A key ingredient in the sort of digital classics I do on a daily basis is a citation scheme for unambiguously referring to specific passages in a canonical text. Once you have a text marked up structurally, a way of addressing into that structure becomes fairly easy, you just need to map how the structure and the citation scheme relate.

If you say 5.3, what does that mean? The 3rd what in the 5th what? For a particular book of the New Testament it might mean “chapter five verse three” (although note there are multiple versification schemes for the Bible). For Homer it might be “the third line of the fifth book”.

But what would it mean in a novel? The third paragraph of the fifth chapter? That seems reasonable. But what does it mean once the novel contains poetry, or letters? It comes down to just deciding what chunks you want to count.

I had done that earlier with The Hobbit, as had L. F. S. Alden before me. There were a couple of differences, to which I’ll return in another long-promised post. I was keen to do the same for The Lord of the Rings and The Silmarillion (and eventually other texts as they are digitised and marked up). An agreed-upon citation scheme is crucial to doing stand-off annotation so it’s important that whatever is developed works for multiple parties.

I recently found out about Erik Mueller-Harder’s work on the LR Citation System (henceforth, LRC). Back in February, Tolkien scholar and friend Luke Shelton had said to me:

“I was wondering if you were familiar with [Erik’s] work? […] I get the feeling the two of you would get on pretty well!”.

I had the sincere pleasure of spending time with Erik at Tolkien 2019, we did along along well, and we talked a lot about how to collaborate.

I suggested one of the first things I should do is see how well the structural markup I’d done for The Lord of the Rings mapped to the LRC. I have not yet marked up the appendicies or frontmatter so everything from this point refers just to the main text across the six books of The Lord of the Rings.

LRC references look like 1.08.084 which means Book 1, Chapter 8, “chunk” 84 where, roughly speaking each new paragraph or verse stanza is a new “chunk”. This scheme is pretty much identical to what I’d done for The Hobbit and envisaged for The Lord of the Rings so I didn’t forsee many problems.

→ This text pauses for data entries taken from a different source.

Relaxed structures: CuRhSnSe4

In CuRhSnSe4, every Rh atom was replaced by Co, Ni or Ir. Each began in the structure of CuRhSnSe4, and the atoms and the lattice relaxed within its symmetry.

CuNiSnSe4 (Imma), relaxed in r2SCAN (VASP):
{"group": "Imma", "cell": {"a": 7.475, "b": 7.571, "c": 10.452}, "sites": [["Cu", "4e", 0, 0.25, 0.3645], ["Ni", "4d", 0.25, 0.25, 0.75], ["Se", "8h", 0, 0.0275, 0.7458], ["Se", "8i", 0.2453, 0.25, 0.5168], ["Sn", "4a", 0, 0, 0]]}
Relaxed structures from a DFT study of an interstitial O2 molecule in amorphous InGaZnO4

They can include metastable forms and reference structures, such as a clean host or a free molecule. Learned potentials proposed many of the starting structures, and made any amorphous part.

A periodic cell (Ga24In24O98Zn24, net moment 2 μB), relaxed in r2SCAN:
170
Lattice="12.9318 0 0 0 12.9318 0 0 0 12.9318" pbc="T T T"
O 10.556 7.888 0.008
O 11.042 1.745 0.065
In 7.757 3.556 0.128
O 4.442 8.709 0.232
Zn 2.716 9.676 0.185
O 0.139 6.194 0.321
Zn 11.106 6.115 0.363
In 6.369 7.181 0.367
O 1.83 11.59 0.438
O 7.893 1.439 0.471
O 2.348 1.425 0.607
O 7.782 5.611 0.681
O 4.967 0.977 0.843
Ga 1.523 3.063 0.823
Ga 3.27 5.462 0.812
O 1.045 9.085 0.89
Ga 0.191 10.74 1.022
In 5.587 10.222 1.112
O 12.775 0.237 1.289
O 4.956 5.842 1.319
In 11.036 3.353 1.496
Ga 0.601 7.47 1.557
Ga 8.635 11.577 1.554
Zn 2.756 12.781 1.713
Zn 10.469 8.624 1.774
O 6.791 8.673 1.881
O 6.8 11.837 1.865
O 0.105 3.026 2.04
O 8.94 3.387 1.976
O 2.525 4.151 2.044
O 12.046 0.531 2.203
O 10.826 5.384 2.21
O 4.07 11.304 2.306
O 2.017 6.581 2.363
O 9.527 10.185 2.377
In 8.719 5.49 2.534
O 9.536 12.839 2.551
O 12.514 10.897 2.741
In 8.395 1.552 2.779
O 12.233 8.019 2.782
In 5.295 0.147 2.94
Zn 5.342 5.389 3.087
O 9.388 7.468 3.098
O 6.418 1.859 3.23
O 3.115 0.807 3.348
Ga 1.488 4.922 3.407
In 7.998 8.979 3.544
Zn 10.787 11.554 3.478
O 2.372 9.071 3.689
Zn 3.277 2.678 3.804
O 11.117 2.747 3.825
O 7.129 5.048 3.836
Ga 2.929 7.365 3.81
Zn 0.382 9.522 3.811
Ga 12.925 2.429 3.858
Ga 3.62 10.453 3.913
In 11.173 6.555 3.967
O 4.692 6.995 4.031
O 4.554 3.98 4.264
O 1.526 3.299 4.39
O 12.849 5.379 4.361
O 5.235 9.743 4.37
O 0.282 0.777 4.616
In 6.428 3.178 4.849
Ga 2.03 0.279 4.928
O 9.494 5.188 4.947
O 2.362 5.902 4.889
O 8.519 2.269 4.995
O 8.196 10.38 5.001
O 2.546 11.461 4.99
O 5.4 12.515 4.974
Ga 10.024 3.357 5.14
O 7.243 7.617 5.239
O 10.704 11.947 5.349
Ga 5.423 8.206 5.37
Ga 7.652 5.796 5.571
Zn 6.455 11.021 5.601
Zn 4.222 5.54 5.731
O 0.264 9.543 5.701
O 3.088 1.483 5.877
Ga 0.864 5.435 6
O 11.304 7.147 5.974
Zn 12.139 12.859 6.198
O 6.185 4.852 6.323
Ga 9.392 11.116 6.395
Zn 1.59 10.708 6.548
Zn 8.083 1.234 6.628
O 4.363 7.362 6.616
In 4.818 0.591 6.671
O 6.277 2.136 6.711
Ga 12.643 8.18 6.724
O 7.797 12.222 6.807
O 10.513 3.545 6.883
O 0.577 3.856 6.888
O 6.01 9.491 6.933
O 1.014 12.575 6.931
In 10.381 5.664 7.117
O 9.621 9.382 7.143
In 7.849 8.436 7.228
In 2.302 2.762 7.281
O 3.409 4.567 7.272
O 8.411 6.23 7.296
O 0.847 6.745 7.267
In 5.301 3.749 7.98
O 2.525 9.966 8.009
O 11.777 1.047 8.073
In 4.261 8.836 8.084
O 10.224 11.652 8.105
In 12.101 3.225 8.317
O 4.117 1.98 8.351
O 5.159 12.421 8.398
O 12.366 8.684 8.462
O 8.551 1.185 8.637
Zn 2.815 5.804 8.718
Zn 10.739 9.823 8.725
O 11.486 5.29 8.8
In 7.188 12.328 8.848
In 0.72 0.127 8.936
Ga 10.249 0.354 8.91
O 1.254 2.281 9.059
Zn 12.779 6.655 9.115
O 7.301 7.811 9.126
Zn 7.785 5.938 9.245
O 3.042 7.556 9.339
O 6.694 4.233 9.504
In 1.249 9.404 9.58
Ga 4.445 0.742 9.737
O 0.115 11.203 9.708
O 3.989 4.452 9.831
Zn 7.532 2.353 9.963
O 5.096 9.348 10.011
O 7.71 10.729 9.965
O 1.258 5.335 10.111
O 3.012 12.415 10.123
O 11.242 2.951 10.21
Ga 6.895 9.116 10.353
O 6.306 0.809 10.464
O 9.243 5.911 10.52
In 2.249 3.471 10.637
O 10.206 9.336 10.565
O 10.239 12.792 10.717
O 0.205 7.827 10.818
Zn 4.107 10.889 10.761
Ga 10.081 4.303 10.886
Ga 5.425 4.698 10.945
O 0.171 0.631 11.095
O 3.587 1.754 11.15
In 3.956 7.842 11.206
O 2.624 9.632 11.179
Zn 9.258 10.915 11.153
Zn 11.968 11.9 11.171
O 8.709 3.063 11.263
O 5.56 6.443 11.422
Zn 9.221 7.671 11.413
Ga 12.16 2.205 11.629
Ga 1.039 6.383 11.646
Zn 11.76 8.917 11.722
In 2.086 0.202 11.855
O 7.516 8.483 11.962
O 0.68 3.234 12.098
O 5.82 3.406 12.212
O 5.298 11.353 12.249
Zn 9.483 0.867 12.324
O 2.678 6.63 12.425
In 6.52 0.049 12.594
O 3.178 3.889 12.633
O 10.774 4.434 12.569
O 11.889 10.673 12.621
O 8.572 11.883 12.673
Ga 4.306 2.373 12.79

A periodic cell (Ga24In24O98Zn24, net moment 2 μB), relaxed in HSE06:
170
Lattice="12.9318 0 0 0 12.9318 0 0 0 12.9318" pbc="T T T"
O 11.028 1.76 0.06
In 7.717 3.533 0.16
O 4.465 8.703 0.221
Zn 2.733 9.668 0.163
O 0.149 6.24 0.3
Zn 11.134 6.115 0.388
In 6.367 7.166 0.367
O 1.861 11.606 0.41
O 7.858 1.428 0.493
O 2.333 1.444 0.559
O 7.752 5.578 0.711
O 4.91 0.937 0.834
Ga 1.507 3.072 0.812
Ga 3.276 5.455 0.803
O 1.091 9.1 0.934
Ga 0.237 10.75 1.017
In 5.597 10.195 1.143
O 12.806 0.263 1.3
O 4.947 5.851 1.327
In 11.024 3.351 1.505
Ga 0.617 7.483 1.561
Ga 8.617 11.581 1.565
Zn 2.912 12.818 1.61
Zn 10.462 8.618 1.763
O 6.791 8.65 1.896
O 6.794 11.819 1.896
O 0.089 3.021 2.03
O 8.938 3.371 1.986
O 2.507 4.154 2.045
O 12.024 0.525 2.152
O 10.821 5.377 2.228
O 4.092 11.291 2.326
O 2.004 6.577 2.385
O 9.508 10.177 2.363
In 8.724 5.48 2.537
O 9.518 12.84 2.552
O 12.513 10.9 2.717
In 8.404 1.552 2.805
O 12.231 8.016 2.77
In 5.332 0.115 2.984
Zn 5.356 5.41 3.094
O 9.386 7.459 3.091
O 6.431 1.834 3.245
O 3.181 0.842 3.305
Ga 1.478 4.931 3.421
Zn 10.764 11.517 3.446
In 8.005 8.961 3.547
Zn 3.274 2.736 3.695
O 2.37 9.062 3.72
Ga 12.926 2.425 3.846
O 11.123 2.742 3.84
O 7.14 5.042 3.836
Ga 2.923 7.358 3.826
Zn 0.381 9.533 3.802
Ga 3.607 10.447 3.924
In 11.178 6.564 3.96
O 4.682 6.995 4.043
O 4.57 3.982 4.248
O 1.525 3.291 4.369
O 12.847 5.39 4.374
O 5.211 9.736 4.399
O 0.324 0.76 4.556
Ga 2.086 0.31 4.819
In 6.424 3.179 4.839
O 9.495 5.195 4.939
O 2.359 5.892 4.898
O 8.522 2.276 5.001
O 8.186 10.361 4.992
O 2.545 11.488 4.979
O 5.403 12.505 5.002
Ga 10.025 3.368 5.142
O 7.239 7.607 5.243
O 10.679 11.916 5.314
Ga 5.423 8.197 5.379
Ga 7.655 5.788 5.569
Zn 6.45 10.996 5.616
Zn 4.224 5.531 5.737
O 0.25 9.584 5.691
O 3.056 1.444 5.909
O 11.288 7.192 5.948
Ga 0.861 5.447 6.011
Zn 12.175 12.757 6.075
O 6.201 4.831 6.32
Ga 9.382 11.107 6.391
Zn 8.055 1.221 6.623
O 4.376 7.351 6.623
Zn 1.597 10.736 6.554
In 4.8 0.595 6.673
O 6.26 2.129 6.684
Ga 12.631 8.22 6.709
O 7.808 12.207 6.814
O 10.52 3.588 6.872
O 0.599 3.873 6.904
O 6.01 9.465 6.949
O 0.926 12.547 6.971
In 10.388 5.7 7.086
O 0.832 6.792 7.229
In 7.839 8.416 7.231
O 9.584 9.39 7.157
In 2.304 2.754 7.287
O 3.435 4.539 7.278
O 8.417 6.225 7.288
In 5.311 3.726 7.969
O 2.523 9.93 7.995
O 11.71 1.127 8.136
In 4.258 8.815 8.09
O 10.254 11.662 8.082
In 12.08 3.281 8.318
O 4.126 1.974 8.352
O 12.381 8.741 8.445
O 5.173 12.439 8.381
O 8.511 1.161 8.651
O 11.523 5.35 8.729
Zn 2.866 5.77 8.747
Zn 10.719 9.822 8.723
In 7.173 12.312 8.844
In 0.571 0.192 8.912
Ga 10.214 0.348 8.912
O 1.247 2.288 9.053
Zn 12.819 6.693 9.086
O 7.337 7.803 9.133
Zn 7.795 5.921 9.24
O 3.106 7.519 9.34
O 6.678 4.213 9.502
In 1.252 9.465 9.583
Ga 4.449 0.737 9.745
O 3.982 4.422 9.845
O 0.165 11.261 9.763
Zn 7.514 2.333 9.99
O 5.115 9.321 10.008
O 7.696 10.728 9.965
O 1.273 5.349 10.115
O 11.243 3.036 10.228
O 3.12 12.38 10.207
Ga 6.907 9.1 10.354
O 6.287 0.791 10.491
O 9.249 5.898 10.518
In 2.227 3.475 10.64
O 10.201 9.349 10.571
O 10.222 12.784 10.719
O 0.227 7.858 10.794
Zn 4.163 10.851 10.813
Ga 10.038 4.297 10.945
Ga 5.416 4.672 10.949
O 0.15 0.673 11.098
O 3.55 1.775 11.125
In 3.977 7.823 11.204
O 2.646 9.597 11.164
Zn 9.238 10.928 11.153
Zn 11.961 11.926 11.198
O 8.675 3.058 11.301
O 5.557 6.41 11.437
Zn 9.228 7.668 11.408
Ga 12.141 2.245 11.631
Ga 1.057 6.418 11.629
Zn 11.758 8.923 11.716
In 2.059 0.201 11.812
O 7.513 8.452 11.959
O 0.663 3.266 12.098
O 5.793 3.386 12.229
O 5.362 11.307 12.293
Zn 9.47 0.855 12.356
O 2.685 6.635 12.431
In 6.502 0.042 12.614
O 3.163 3.891 12.64
O 10.749 4.439 12.611
O 11.934 10.671 12.623
O 8.569 11.892 12.69
Ga 4.263 2.351 12.77
O 10.562 7.879 12.93

A periodic cell (Ga24In24O98Zn24, charge -1, net moment 1 μB), relaxed in r2SCAN:
170
Lattice="12.9318 0 0 0 12.9318 0 0 0 12.9318" pbc="T T T"
O 10.509 7.834 0.001
O 11.062 1.641 0.083
O 4.594 8.6 0.15
Zn 2.737 9.047 0.219
In 7.557 3.443 0.263
O 0.091 6.33 0.337
Zn 11.084 6.062 0.386
In 6.36 7.133 0.366
O 2.481 1.639 0.549
O 1.659 11.909 0.453
O 7.824 1.332 0.589
Ga 3.281 5.491 0.647
O 4.84 0.633 0.718
O 7.733 5.533 0.709
Ga 1.307 2.998 0.839
Ga 0.249 10.868 1.036
O 1.099 9.19 1.062
In 5.63 10.129 1.166
O 4.833 6.006 1.384
In 10.94 3.245 1.527
Zn 2.958 12.816 1.548
Ga 0.533 7.55 1.632
Ga 8.7 11.577 1.563
O 4.628 3.062 1.71
O 2.161 4.385 1.676
Zn 10.419 8.607 1.752
O 5.85 3.532 1.89
O 6.818 8.585 1.932
O 12.878 2.619 1.967
O 8.884 3.326 2.047
O 6.873 11.719 1.957
O 10.808 5.323 2.222
O 4.097 11.205 2.315
O 9.559 10.18 2.406
O 1.95 6.72 2.459
O 9.663 12.864 2.493
In 8.698 5.461 2.551
O 12.16 8.101 2.821
O 12.601 11.063 2.761
In 8.428 1.476 2.892
In 5.341 12.928 2.948
Zn 5.351 5.385 3.084
O 9.371 7.439 3.099
O 3.181 0.777 3.262
Ga 1.482 5.012 3.327
O 6.482 1.595 3.48
Zn 10.871 11.623 3.466
In 8.013 8.981 3.575
Zn 3.373 2.653 3.733
Ga 12.915 2.383 3.827
O 2.401 9.101 3.827
Zn 0.431 9.639 3.819
O 11.113 2.742 3.885
O 7.137 5.062 3.897
Ga 2.936 7.392 3.884
In 11.155 6.557 3.973
Ga 3.662 10.479 3.993
O 1.567 3.295 4.097
O 4.692 6.96 4.096
O 4.547 3.993 4.331
O 12.838 5.373 4.318
O 5.26 9.689 4.399
O 0.292 0.753 4.59
Ga 2.065 0.293 4.754
In 6.423 3.181 4.859
O 2.355 5.869 4.874
O 9.512 5.21 4.984
O 8.2 10.399 5.011
O 2.479 11.476 4.983
O 5.231 12.34 4.997
O 8.529 2.294 5.062
Ga 10.032 3.38 5.194
O 7.266 7.618 5.297
O 10.685 11.972 5.344
Ga 5.443 8.168 5.411
Ga 7.653 5.792 5.622
Zn 6.46 10.993 5.645
Zn 4.225 5.516 5.721
O 0.239 9.587 5.711
O 3.05 1.485 5.795
Ga 0.855 5.399 5.963
O 11.341 7.149 5.979
Zn 12.134 12.854 6.175
O 6.186 4.841 6.368
Ga 9.388 11.121 6.402
In 4.761 0.569 6.636
Zn 1.545 10.771 6.578
Zn 8.047 1.268 6.693
O 6.218 2.108 6.7
O 0.518 3.766 6.736
O 4.352 7.358 6.661
Ga 12.692 8.178 6.71
O 7.789 12.233 6.811
O 10.457 3.579 6.947
O 6.027 9.479 6.981
O 0.936 12.595 7.011
In 10.371 5.706 7.147
In 2.254 2.71 7.248
O 3.332 4.526 7.191
O 0.903 6.72 7.232
O 9.614 9.382 7.161
In 7.855 8.412 7.312
O 8.395 6.22 7.353
In 5.25 3.724 7.985
O 2.492 10.008 8.027
O 11.68 1.098 8.082
In 4.235 8.901 8.067
O 10.241 11.658 8.102
O 4.043 1.921 8.322
In 12.076 3.267 8.315
O 12.413 8.695 8.448
O 5.117 12.394 8.353
Zn 2.793 5.86 8.555
O 8.477 1.181 8.693
O 11.577 5.341 8.743
Zn 10.762 9.823 8.725
In 7.133 12.312 8.845
Ga 10.174 0.362 8.922
In 0.528 0.173 8.955
O 1.169 2.344 9.036
Zn 12.818 6.716 9.118
O 7.343 7.78 9.216
Zn 7.678 5.86 9.316
O 3.016 7.57 9.287
O 6.639 4.159 9.525
In 1.263 9.468 9.644
Ga 4.4 0.682 9.729
O 3.951 4.48 9.663
O 0.084 11.224 9.795
O 7.73 10.703 9.923
O 5.099 9.324 9.997
Zn 7.379 2.358 10.114
O 11.171 2.98 10.21
O 1.246 5.419 10.156
O 3.109 12.325 10.278
Ga 6.894 9.131 10.401
O 6.251 0.697 10.469
O 9.209 5.822 10.542
In 2.229 3.534 10.577
O 10.195 9.319 10.559
O 10.211 12.787 10.723
O 0.179 7.913 10.84
Ga 9.966 4.215 10.999
Ga 5.175 4.551 11.048
Zn 4.122 10.81 10.974
O 0.115 0.69 11.074
O 3.511 1.798 11.081
In 4.045 7.751 11.079
Zn 9.262 10.924 11.125
O 2.643 9.547 11.266
Zn 11.935 11.94 11.268
O 8.674 2.923 11.429
O 5.54 6.302 11.431
Zn 9.202 7.623 11.377
Ga 12.096 2.261 11.637
Ga 0.998 6.472 11.665
In 2.043 0.315 11.817
Zn 11.708 8.939 11.766
O 5.854 3.099 11.999
O 7.515 8.423 11.976
O 0.679 3.255 12.06
O 5.555 11.106 12.229
Zn 9.427 0.905 12.338
O 3.512 4.145 12.294
O 2.62 6.846 12.466
O 10.857 4.349 12.594
In 6.539 12.871 12.576
O 11.891 10.671 12.687
O 8.602 11.855 12.679
Ga 4.265 2.308 12.817

A periodic cell (Ga24In24O98Zn24, charge -1, net moment 1 μB), relaxed in HSE06:
170
Lattice="12.9318 0 0 0 12.9318 0 0 0 12.9318" pbc="T T T"
O 10.51 7.832 0
O 11.06 1.655 0.072
O 4.6 8.608 0.148
In 7.559 3.446 0.25
Zn 2.731 9.037 0.197
O 0.099 6.372 0.317
Zn 11.107 6.066 0.4
In 6.349 7.133 0.371
O 2.477 1.648 0.544
O 1.666 11.93 0.459
O 7.812 1.339 0.58
Ga 3.284 5.49 0.644
O 4.835 0.644 0.718
O 7.715 5.528 0.719
Ga 1.31 3.006 0.838
Ga 0.266 10.875 1.034
O 1.118 9.201 1.086
In 5.623 10.133 1.173
O 4.825 6.014 1.392
In 10.939 3.249 1.52
Zn 2.985 12.835 1.543
Ga 0.536 7.563 1.634
Ga 8.674 11.58 1.569
O 4.648 3.083 1.698
O 2.141 4.407 1.67
Zn 10.408 8.604 1.753
O 5.851 3.526 1.867
O 6.81 8.596 1.933
O 12.871 2.62 1.951
O 8.89 3.322 2.031
O 6.856 11.723 1.969
O 10.797 5.322 2.23
O 4.104 11.206 2.334
O 9.536 10.179 2.393
In 8.694 5.454 2.542
O 1.924 6.723 2.485
O 9.63 12.871 2.493
O 12.587 11.06 2.747
O 12.147 8.093 2.812
In 8.408 1.488 2.869
In 5.345 12.914 2.985
Zn 5.35 5.394 3.093
O 9.359 7.431 3.096
O 3.198 0.778 3.278
Ga 1.465 5.014 3.332
Zn 10.85 11.623 3.444
O 6.482 1.588 3.486
In 8.011 8.971 3.569
Ga 12.911 2.359 3.803
Zn 3.359 2.656 3.764
O 2.387 9.091 3.845
Zn 0.415 9.642 3.818
O 11.118 2.739 3.876
O 7.144 5.054 3.889
Ga 2.919 7.382 3.902
In 11.147 6.558 3.967
Ga 3.644 10.464 3.994
O 1.547 3.291 4.076
O 4.675 6.96 4.103
O 4.561 3.983 4.33
O 12.832 5.387 4.33
O 5.234 9.688 4.423
O 0.306 0.741 4.575
Ga 2.075 0.289 4.758
In 6.43 3.179 4.854
O 2.352 5.851 4.88
O 9.51 5.204 4.974
O 8.185 10.378 5.005
O 2.493 11.478 4.997
O 5.249 12.354 5.024
O 8.531 2.294 5.054
Ga 10.033 3.377 5.178
O 7.255 7.607 5.294
O 10.669 11.951 5.329
Ga 5.437 8.162 5.414
Ga 7.658 5.785 5.612
Zn 4.229 5.511 5.724
O 0.223 9.602 5.708
Zn 6.45 10.974 5.657
O 3.034 1.476 5.824
Ga 0.849 5.409 5.968
O 11.31 7.171 5.961
Zn 12.137 12.807 6.142
O 6.206 4.823 6.361
Ga 9.377 11.111 6.396
In 4.761 0.578 6.645
Zn 1.55 10.763 6.587
Zn 8.036 1.249 6.679
O 6.216 2.105 6.686
O 4.355 7.352 6.66
Ga 12.66 8.197 6.7
O 0.552 3.787 6.769
O 7.794 12.216 6.821
O 10.489 3.593 6.917
O 6.021 9.454 6.99
O 0.905 12.576 7.022
In 10.379 5.707 7.121
O 3.371 4.512 7.204
O 0.871 6.751 7.203
O 9.579 9.386 7.169
In 2.272 2.721 7.27
O 8.41 6.215 7.337
In 7.844 8.394 7.299
In 5.27 3.711 7.978
O 2.495 9.972 8.028
O 11.662 1.123 8.115
In 4.236 8.874 8.074
O 10.263 11.659 8.083
O 4.061 1.923 8.326
In 12.074 3.283 8.311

In fact, at first it looked like what Erik considered a “chunk” aligned completely with my own judgement.

One difference is that the LRC doesn’t include chapter titles but as I’d personally numbered them as chunk 000 of the chapter anyway it turned out not to be a problem as Erik started with 001 which we both took to be the first paragraph of the chapter after the title.

But then I hit a number of problems. In some cases it was a straight mistake on my part. Sometimes a pagebreak confused things but a check of other editions proved the LRC correct. In at least one case Hammond and Scull’s corrigenda had a correction to the printed text I was checking and the LRC had taken that correction into account.

Here’s a full list of the differences (with LRC reference) that resulted in me changing my XML.

  • 1.09.075 stanza break I did not have (is this a mistake in the 50th anniversary edition?)
  • 2.04.183 stanza break I had that wasn’t one (confusion due to page break)
  • 2.04.188 stanza break I had that wasn’t one (confusion due to page break)
  • 2.08.081 stanza break I did not have (confusion due to page break)
  • 3.02.065 paragraph break I did not have
  • 3.02.222 paragraph break I did not have
  • 3.03.006 paragraph break I wrongly had (due to page break)
  • 3.05.086 paragraph break I did not have
  • 3.07.105 paragraph break I wrongly had (due to page break)
  • 3.11.080 paragraph break I did not have
  • 3.11.081 paragraph break I did not have
  • 5.01.068 paragraph break I wrongly had (corrected in Hammond and Scull’s corrigenda)
  • 6.01.064 stanza break I did not have (due to page break)
  • 6.02.079 paragraph break I did not have
  • 6.08.111 paragraph break I did not have
  • 6.08.112 LRC treats the Horn-cry as a single chunk despite the line breaks
  • 6.09.060 LRC treats the book title as a single chunk despite the line breaks

There were three other changes that just had to do with me tweaking what I considered a “chunk” for counting purposes:

  • 1.02.074 LRC treats ring inscription as its own chunk
  • 1.10.0731.10.082 how to chunk Gandalf’s letter
  • 6.09.0606.09.062 how to chunk the title and subtitles Frodo added to Bilbo’s book

These didn’t require me to change my XML at all, just the code that generates references for a given chunk of XML. One of the things that’s nice about having code to do this is I have a clearly defined, deterministic specification of how to get the references from a text.

So in short: I have no disagreements with how the LRC has been done for the main text. What slightly differences there were with my approach, I was happy to change my mind on and more importantly, Erik’s work identified mistakes in my markup which are now fixed.

There are still the appendices to do. And a lot to decide about the other books. But I’m confident in saying that the LRC (with the addition of using 000 for chapter titles) is the referencing scheme The Digital Tolkien Project will be using for the main text of The Lord of the Rings from now on.